Comparing and modelling the performance of different ML frameworks and hardware accelerators in a coupled OpenFoam+ML application

  • Vergleich und Modellierung der Leistung verschiedener ML-Frameworks und Hardwarebeschleuniger in einer gekoppelten OpenFoam+ML-Applikation

Brose, Kim Sebastian; Müller, Matthias S. (Thesis advisor); Hasse, Christian (Thesis advisor); Orland, Fabian (Consultant)

Aachen (2022)
Master Thesis

Masterarbeit, RWTH Aachen University, 2022


We examine and model the performance of a coupled HPC+ML application. It is based on a reactive thermo-fluid simulation which is limited by the memory footprint of the lookup table that is integral to the state of the art implementation. Machine learning is an old concept that has become more attainable in the recent years thanks to the advent of powerful ultra parallel processors and vectorization capabilities that allow efficient computation of matrix operations common to machine learning algorithms. The lookup table implementation is replaced with a machine learning model by implementing couplings that connect the existing software to established as well as novel machine learning frameworks that use different kinds of hardware such as CPUs, GPUs and vector engines. We measure and model the performance of the different couplings under different conditions. As we increase the size of the machine learning model, the runtime increases significantly less than the quadratically increasing computational complexity. The execution of the model for multiple input data samples can be accelerated by choosing a batch size such that the resulting amount of work fits the lower and upper bounds given by the architecture of the hardware accelerator device. We examine the coupling's performance with regard to strong scaling. Since the machine learning part is practically completely parallelized, it scales perfectly as we add more devices.
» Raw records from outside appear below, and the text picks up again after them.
Calculated properties

Task: estimate the HSE06+D3 result for C8H6S2 (P21/c) (+1.5% uniaxial strain along [001], other dimensions held).
Answer: average nearest-neighbor distance 1.195 angstrom, distance from hydrogen to the closest atom in its first coordination shell 1.079 angstrom and distance from hydrogen to the furthest atom in its first coordination sphere 1.082 angstrom

Q: What does PBEsol+D3(BJ) give for C4O6 (P21/c)?
A: The average electron effective mass is 0.77 mₑ.

Task: estimate the WC result for B3 titanium(IV) carbide.
Answer: V/N 12.9 A^3/atom
When TiC (Fm-3m) is measured, the volume is 10.13 Å³/atom (diffraction).

Q: What does HSE06+D3 give for Pt5S8Se2 (P-3m1, no. 164)?
A: The a is 3.563 angstrom, the c-axis lattice parameter is 26.13 angstrom, the mass per unit volume is 8.033 g cm⁻³, the average nearest-neighbor distance is 2.396 angstrom, the distance from platinum to the closest atom in its first coordination shell is 2.377 angstrom and the distance from platinum to the furthest atom in its first coordination sphere is 2.469 angstrom.

Task: estimate the PBEsol+DMFT result for BaCu2O3 (Cmmm, no. 65) (+1% biaxial strain in the (001) plane).
Answer: highest long-lived on-site d-electron moment in the paramagnetic (PM) phase 0.802 μB and maximum short-time (τ = 0) d-shell moment 0.924 μB

Task: estimate the PBEsol+DMFT result for IrCo3Pt (R3m).
Answer: calculated energy band gap 0.00 eV

Q: What does optB88-vdW give for Ag4In4S6TeSe (P1) (remark: doubtful: it includes the strain energy of another functional's geometry)?
A: The E_f is -0.50 eV atom⁻¹.

Task: estimate the r2SCAN meta-GGA result for Cu3AgCd2Si2S4Te4 (C2, no. 5).
Answer: average electron effective mass 0.18 mₑ

Task: estimate the PET-OMAD-S (machine-learned potential) result for Nb4Au (Fmmm, no. 69).
Answer: shear modulus (VRH average) 37.85 GPa, Young's modulus (Voigt–Reuss–Hill average) 105.3 GPa, ν_H 0.391, longitudinal sound velocity v_l (polycrystalline) 4.408 km/s, aggregate shear-wave velocity V_S 1.865 km/s and Θ_D (elastic) 242.5 K

Q: What does r²SCAN+D3(BJ) give for C6H8N10O10 (P-1, no. 2) (+0.5% biaxial strain in the (001) plane) (remark: doubtful: the cell may not be fully relaxed)?
A: The harmonic mean of the directional hole effective masses is 2.673 mₑ and the E_strained − E_unstrained is 0.069 meV per atom.

Task: estimate the vdW-DF-C09 result for HfVS3Te (P3m1).
Answer: V/N 21.4 A^3/atom

Q: What does GGA-PBEsol give for LaCr2Ga2 (I4/mmm)?
A: The V/N is 18.7 A^3/atom.

Task: estimate the GGA-PBEsol result for TlInSe (C2/m, no. 12).
Answer: electronic DOS in a window of about ±0.2 eV centered on the Fermi energy 0.250 states/eV per atom

Q: What does LDA (VWN) give for γ-GaSe (R3m)?
A: The calculated energy band gap is 0.76 eV.
Experimentally, it has a band gap of 2.0 eV.

Q: What does PET-MAD-S 1.6 (machine-learned potential) give for Cr5B3 (I4/mcm, no. 140) (+0.75% biaxial strain in the (001) plane)?
A: The E_strained − E_unstrained is 1.607 meV per atom and the avg. in-plane stress (+ = tension) is 3.768 GPa.

Q: What does r2SCAN meta-GGA give for In6P3AsSb2 (P3m1)?
A: The E_f is -0.28 eV atom⁻¹.

Task: estimate the HISS result for RbCl2 (I4/mmm, no. 139) (+1.5% biaxial strain in the (110) plane) (remark: doubtful).
Answer: harmonic mean of the directional hole effective masses 2.183 mₑ

Q: What does HSE06 hybrid DFT give for Mg2Cd5S5Se2 (R3m, no. 160)?
A: The calculated direct band gap is 1.366 eV and the harmonic mean of the directional hole effective masses is 0.482 mₑ.

Q: What does BLYP give for RbLiSnF6 (P312)?
A: The average electron effective mass is 0.95 mₑ.

Q: What does r2SCAN meta-GGA give for PbZn4S3Se2 (R3m)?
A: The average electron effective mass is 1.07 mₑ.

Q: What does PET-MAD-S 1.6 (machine-learned potential) give for CaGe2P2 (R-3m, no. 166)?
A: The V/N is 20.6 A^3/atom.

Task: estimate the HSE06 hybrid DFT result for CaGa2Bi2 (P63/mmc).
Answer: electronic DOS in a window of about ±0.2 eV centered on the Fermi energy 0.029 states/eV per atom, shear modulus (VRH average) 25.39 GPa, Young's modulus (Voigt–Reuss–Hill average) 63.05 GPa, stiffness matrix element C11 78.68 GPa, stiffness matrix element C12 25.75 GPa and stiffness matrix element C13 22.76 GPa

Task: estimate the rev-vdW-DF2 result for Bi4As2Se3 (P-3m1) (+0.75% uniaxial strain along [1-100]) (remark: doubtful: the gap is so narrow that the bands may be crossed or inverted).
Answer: calculated direct band gap 0.061 eV

Q: What does GFN1-xTB (tight binding) give for SnGe3Si6 (R3m, no. 160) (remark: without LO-TO splitting)?
A: The highest-frequency Γ mode without LO–TO splitting is 473 1/cm.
Computed values

When Rh2PdSi2 in P4/mbm is calculated with r2SCAN meta-GGA, the computed bandgap energy is 0.00 eV. We ran vdW-DF-cx on a 2D sheet of WReS4 (tungsten rhenium sulfide) in Pmmn, orthorhombic (3L) and found that its computed bandgap energy is 0.00 eV. When the Rh-Cu-Al compound RhCu2Al4 in Cmmm, orthorhombic is calculated with PBEsol+DMFT, the largest persistent d-electron local moment in the paramagnet is 0.012 μ_B and the largest instantaneous d-electron local moment is 1.091 μ_B. We ran DD-RSH-CAM on Sb replacing Zn (SbZn) (next to 1 Se and 3 Te) in MgSe2Te2Zn3 in P3m1, trigonal (site fraction 1/12) and found that its computed E_gap (HOMO-LUMO) is 0.000 eV. When ScBiS2 (scandium bismuth sulfide) in C2/c, monoclinic is calculated with r2SCAN meta-GGA, the computed bandgap energy is 0.00 eV. When VGeSb in P4/nmm is calculated with DFT-LDA, the electronic density of states near the Fermi level (within about 0.2 eV) is 0.344 states/eV per atom. We ran DFT (PBEsol) on the Pd-Ru compound PdRu6 in C2/m, monoclinic and found that its volume per atom is 13.5 Å3/atom. We ran r2SCAN meta-GGA on LaBiO3 (lanthanum bismuth oxide) in Pnma, orthorhombic and found that its harmonic average of the effective mass of holes over crystal directions is 1.220 m_e. When a (001) slab of ZrFe4Si2 (zirconium iron silicide) in P42/mnm, tetragonal (d_slab = 5.5 Å) is calculated with DFT (PBEsol), the workfunction is 4.69 eV. When Zr5C4 (zirconium carbide) in R-3m, rhombohedral is calculated with PET-OMAD-S (machine-learned potential), the compression modulus is 160 GPa. When As replacing Si (AsSi) in HfNi2Si2 (hafnium nickel silicide) in I4/mmm, tetragonal (site fraction 1/18) is calculated with AM05, the electronic density of states near the Fermi level (within about 0.4 eV) is 0.518 states/eV per atom. When Nb replacing Mo (NbMo) in D019 Ir3Mo (16.7% Nb substitution) is calculated with r2SCAN meta-GGA, the electronic density of states near the Fermi level (within about 0.4 eV) is 0.559 states/eV per atom. When Sn replacing Zr (SnZr) in BaZrO3 (barium zirconate) in I4/mcm, tetragonal (site fraction 1/8) is calculated with DFT (PBEsol), the a-axis lattice constant is 5.891 Å, the c-axis length is 8.359 Å, the ⟨d⟩ from the doped site to its 6 NNs is 2.079 Å and the per-atom volume change ΔV/V0 is -0.478 %. When the (100) surface of Ag2S3 in Fdd2 (6.0 Å film) is calculated with r2SCAN meta-GGA, the ionization potential (IP) is 5.76 eV. When a 2D sheet of CaCl2O2Pb2 in C2/m, monoclinic (1-layer slab) is calculated with rVV10, the electron band mass is 0.43 m_e. We ran DFT (PBEsol) on a (110) slab of Sr2OsH6 (strontium osmium hydride) in Fm-3m, cubic (d_slab = 10.7 Å) and found that its specific surface energy is 0.76 J/m². When a (101) slab of Hf-Ti-Zn compound HfTi2Zn3 in P4/mmm, tetragonal (d_slab = 12.0 Å) is calculated with DFT-LDA, the workfunction is 4.10 eV. When a (010) slab of Mg-Sc-Cu compound MgSc6Cu5 in Cmmm, orthorhombic (d_slab = 20.8 Å) is calculated with BEEF-vdW (remark: doubtful: it includes the strain energy of another functional's geometry), the specific surface energy is 1.26 J/m². We ran HSE06 hybrid DFT on Bi5Sb7 in Cm (remark: doubtful: it includes the strain energy of another functional's geometry) and found that its formation enthalpy is 0.00 eV atom⁻¹. We ran r2SCAN meta-GGA on LaRhNiP2 in P4/nmm and found that its electronic density of states near the Fermi level (within about 0.2 eV) is 0.361 states/eV per atom. When a neutral Ni-on-Cu antisite defect (NiCu) (next to 4 Ag, 4 Cu and 4 Sn) in Ag-Cu-Ni-Sn compound Ag2Cu3NiSn2 in Pmm2, orthorhombic (32-atom host supercell, chemical potentials taken from the elemental phases) is calculated with vdW-DF2 (remark: doubtful: it includes the strain energy of another functional's geometry), the formation energy E_f is -0.31 eV. When MgPt6Al in P4/mmm is calculated with vdW-DF-cx, the electronic density of states near the Fermi level (within about 0.4 eV) is 0.677 states/eV per atom. When Pb substituting for In (site 1 of 5) in Ba2In7Al in C222 (1 in 21) is calculated with HSE06 hybrid DFT (remark: doubtful: it includes the strain energy of another functional's geometry), the energy of substitution is 0.28 eV. When Hf replacing Ta (HfTa) (site 1 of 2) in TiTaC (titanium tantalum carbide) in R3m, rhombohedral (site fraction 1/8) is calculated with r2SCAN-L (remark: doubtful: it includes the strain energy of another functional's geometry), the energy of substitution is -0.22 eV.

The communication overhead becomes measurable as we add more MPI ranks to the HPC part of the application, but remains insignificant compared to the actual framework time. We discover that under certain circumstances, it can be more efficient to run the machine learning framework on CPUs despite GPUs generally performing faster. Overall, the GPUs are by far the closest to reaching their peak performance with our application, followed by CPUs, and VEs are the farthest from reaching their peak performance. We investigate performance metrics established by the EU Center of Excellence POP as a performance model for the coupled HPC+ML application in the different scaling settings. The couplings have a small run time compared to the whole application, and thus no discernible impact on the metrics measured for the whole application. A more in-depth analysis is required to obtain conclusive results.